Wednesday, July 27, 2005

Where Art and Commerce Meet, There is Greatness

Music Wonkery

Country music has a problem. As I opined a while ago writing about a career retrospective of songwriter and singer Rodney Crowell, Nashville tends to eat its dead. At the first sign of weakness, great artists with storied careers eventually find themselves unable to get radio play, press attention, or a cup of coffee on the strength of their good name. Within Nashville society, this means that elders are given lip service but shunned in public. In the larger picture, this means that country oldies radio is at best a niche genre, relegated to a late-night set or the far reaches of the AM dial. Instead, most country radio dedicates itself to whatever’s hot on the Country Top 40 chart, wasting good time on fatuous dreck by Toby Keith (he’s a Ford Truck man!) or the animatronic wonder called Shania Twain.

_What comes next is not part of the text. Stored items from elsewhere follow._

Relaxed structures from a DFT study of HCO adsorbed on Al/Co-terminated CoAl(110)

They can include metastable forms and reference structures, such as a clean host or a free molecule. Learned potentials proposed many of the starting structures, and made any amorphous part.

A slab (Al32CCo32HO), relaxed in rev-vdW-DF2 with the first 32 atoms held:
67
Lattice="9.8332 0 0 -3.2777 9.2708 0 0 0 22.5" pbc="T T F"
Al 0 0 6
Co 2.458 0 6
Al 4.917 0 6
Co 7.375 0 6
Co -0.819 2.318 6
Al 1.639 2.318 6
Co 4.097 2.318 6
Al 6.555 2.318 6
Al -1.639 4.635 6
Co 0.819 4.635 6
Al 3.278 4.635 6
Co 5.736 4.635 6
Co -2.458 6.953 6
Al 0 6.953 6
Co 2.458 6.953 6
Al 4.917 6.953 6
Co 0.819 1.159 8.007
Al 3.278 1.159 8.007
Co 5.736 1.159 8.007
Al 8.194 1.159 8.007
Al 0 3.477 8.007
Co 2.458 3.477 8.007
Al 4.917 3.477 8.007
Co 7.375 3.477 8.007
Co -0.819 5.794 8.007
Al 1.639 5.794 8.007
Co 4.097 5.794 8.007
Al 6.555 5.794 8.007
Al -1.639 8.112 8.007
Co 0.819 8.112 8.007
Al 3.278 8.112 8.007
Co 5.736 8.112 8.007
Co 2.474 0.003 10.021
Al 4.912 0.001 10.012
Co 7.361 0.01 10.024
Al 1.628 2.322 10.017
Co 4.095 2.3 10.036
Al 6.551 2.31 10.042
Co 9.004 2.316 10.001
Al -1.634 4.633 10.016
Co 0.819 4.639 9.995
Al 3.284 4.639 9.992
Co 5.75 4.632 9.989
Al -0.007 6.94 9.996
Al 4.929 6.949 10.016
Co -2.448 6.954 10.002
Co 2.453 6.952 9.993
Al -3.275 9.27 10.001
Co 0.792 1.13 11.927
Co 2.478 3.523 11.91
Co 7.394 3.485 11.949
Co -0.797 5.791 11.937
Co 4.111 5.761 11.929
Co 5.794 8.122 11.935
Co 5.741 1.015 12.044
Co 0.897 8.095 11.986
Al 0.027 3.463 12.132
Al 4.94 3.487 12.078
Al 6.57 5.806 12.135
Al 3.381 8.032 12.096
Al 3.166 1.231 12.2
Al 8.194 1.153 12.153
Al 1.66 5.798 12.154
Al -1.583 8.118 12.157
C 1.562 9.043 13.452
O 4.434 1.073 13.608
H 2.067 8.682 14.368

A slab (Al32CCo32HO), relaxed in rev-vdW-DF2 with the first 32 atoms held:
67
Lattice="9.8332 0 0 -3.2777 9.2708 0 0 0 22.5" pbc="T T F"
Al 0 0 6
Co 2.458 0 6
Al 4.917 0 6
Co 7.375 0 6
Co -0.819 2.318 6
Al 1.639 2.318 6
Co 4.097 2.318 6
Al 6.555 2.318 6
Al -1.639 4.635 6
Co 0.819 4.635 6
Al 3.278 4.635 6
Co 5.736 4.635 6
Co -2.458 6.953 6
Al 0 6.953 6
Co 2.458 6.953 6
Al 4.917 6.953 6
Co 0.819 1.159 8.007
Al 3.278 1.159 8.007
Co 5.736 1.159 8.007
Al 8.194 1.159 8.007
Al 0 3.477 8.007
Co 2.458 3.477 8.007
Al 4.917 3.477 8.007
Co 7.375 3.477 8.007
Co -0.819 5.794 8.007
Al 1.639 5.794 8.007
Co 4.097 5.794 8.007
Al 6.555 5.794 8.007
Al -1.639 8.112 8.007
Co 0.819 8.112 8.007
Al 3.278 8.112 8.007
Co 5.736 8.112 8.007
Al 0.002 0 10.018
Co 7.359 0.008 9.997
Co -0.82 2.318 9.996
Al 1.638 2.314 9.998
Co 4.113 2.325 10.033
Al 6.552 2.319 10.032
Al -1.638 4.64 10.018
Co 0.815 4.636 9.992
Al 3.274 4.64 10.018
Co 5.73 4.622 10.03
Al 0.001 6.95 10.012
Co -2.455 6.954 9.995
Co 2.458 6.955 9.994
Al 4.922 6.957 9.999
Co -0.816 9.267 9.997
Al 1.634 9.265 10.021
Co 0.845 1.17 11.938
Co 2.436 3.451 11.907
Co 7.402 3.473 11.929
Co -0.804 5.803 11.945
Co 4.114 5.831 11.919
Co 0.815 8.083 11.939
Co 5.736 8.096 11.929
Al 3.299 1.147 12.106
Al 8.244 1.132 12.11
Co 5.802 1.155 12.051
Al 0.003 3.481 12.145
Al 1.658 5.776 12.133
Al 6.574 5.806 12.126
Al -1.644 8.117 12.143
Al 3.283 8.11 12.125
Al 4.848 3.545 12.288
C 5.662 1.795 13.762
O 5.236 2.977 14.069
H 5.966 1.193 14.645

A slab (Al32CCo32HO), relaxed in rev-vdW-DF2 with the first 32 atoms held:
67
Lattice="9.8332 0 0 -3.2777 9.2708 0 0 0 22.5" pbc="T T F"
Al 0 0 6
Co 2.458 0 6
Al 4.917 0 6
Co 7.375 0 6
Co -0.819 2.318 6
Al 1.639 2.318 6
Co 4.097 2.318 6
Al 6.555 2.318 6
Al -1.639 4.635 6
Co 0.819 4.635 6
Al 3.278 4.635 6
Co 5.736 4.635 6
Co -2.458 6.953 6
Al 0 6.953 6
Co 2.458 6.953 6
Al 4.917 6.953 6
Co 0.819 1.159 8.007
Al 3.278 1.159 8.007
Co 5.736 1.159 8.007
Al 8.194 1.159 8.007
Al 0 3.477 8.007
Co 2.458 3.477 8.007
Al 4.917 3.477 8.007
Co 7.375 3.477 8.007
Co -0.819 5.794 8.007
Al 1.639 5.794 8.007
Co 4.097 5.794 8.007
Al 6.555 5.794 8.007
Al -1.639 8.112 8.007
Co 0.819 8.112 8.007
Al 3.278 8.112 8.007
Co 5.736 8.112 8.007
Co 7.36 0.01 10.006
Al 1.641 2.317 10.004
Co 4.112 2.307 10.006
Al 6.553 2.314 10.027
Co 9.005 2.332 9.999
Al -1.636 4.64 10.037
Co 0.815 4.633 9.999
Al 3.271 4.641 10.016
Co 5.752 4.632 9.999
Al -0.003 6.949 10.012
Co 7.374 6.949 9.999
Co 2.453 6.957 9.997
Al 4.915 6.955 10.004
Al -3.27 9.266 10.016
Co -0.814 9.267 9.997
Al 1.635 9.266 10.043
Co 0.854 1.174 11.93
Co 2.439 3.454 11.933
Co 4.1 5.832 11.93
Co 0.797 8.079 11.948
Co 5.721 8.086 11.934
Co 5.765 1.198 12.048
Co -0.808 5.81 11.952
Al 3.289 1.147 12.129
Al 8.286 1.122 12.061
Co 7.309 3.382 12.071
Al -0.016 3.482 12.141
Al 4.851 3.551 12.061
Al 1.651 5.775 12.143
Al 6.566 5.78 12.141
Al -1.661 8.117 12.143
Al 3.263 8.118 12.129
C 6.866 2.761 13.748
O 6.133 1.73 13.933
H 7.211 3.246 14.689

From time to time, country does return to its roots. After the great Countrypolitan revolution of the 1980s came a revival of classic sounds, boosting the careers of Randy Travis and Clint Black among others. Currently artists like Faith Hill and LeAnn Rimes (talented ladies both) have released albums reasserting their down-home credibility, correctly sensing that actual people in Kentucky, Wyoming and even Maine mostly drive pickups and wear blue jeans, not BMWs and Manolo Blahniks.

But this unfortunately does not mean an actual rediscovery of the past. There are literally dozens of incredible artists who once had massive careers who now languish in semi-obscurity. The living at least have a chance at redemption through a comeback record. The departed are not so lucky, and it falls to dedicated cadres of fans at record labels, radio stations, and in the record-buying public to keep their flame alive.

In a fortunate confluence of purpose and commerce, Sony has been compiling excellent best-ofs from their catalog under the “Legacy Essential” series for several years now. Already country greats like Johnny Cash, Kris Kristofferson, Willie Nelson, and Earl Scruggs have gotten their due, and now Legacy have added the great, half-forgotten Marty Robbins to this list.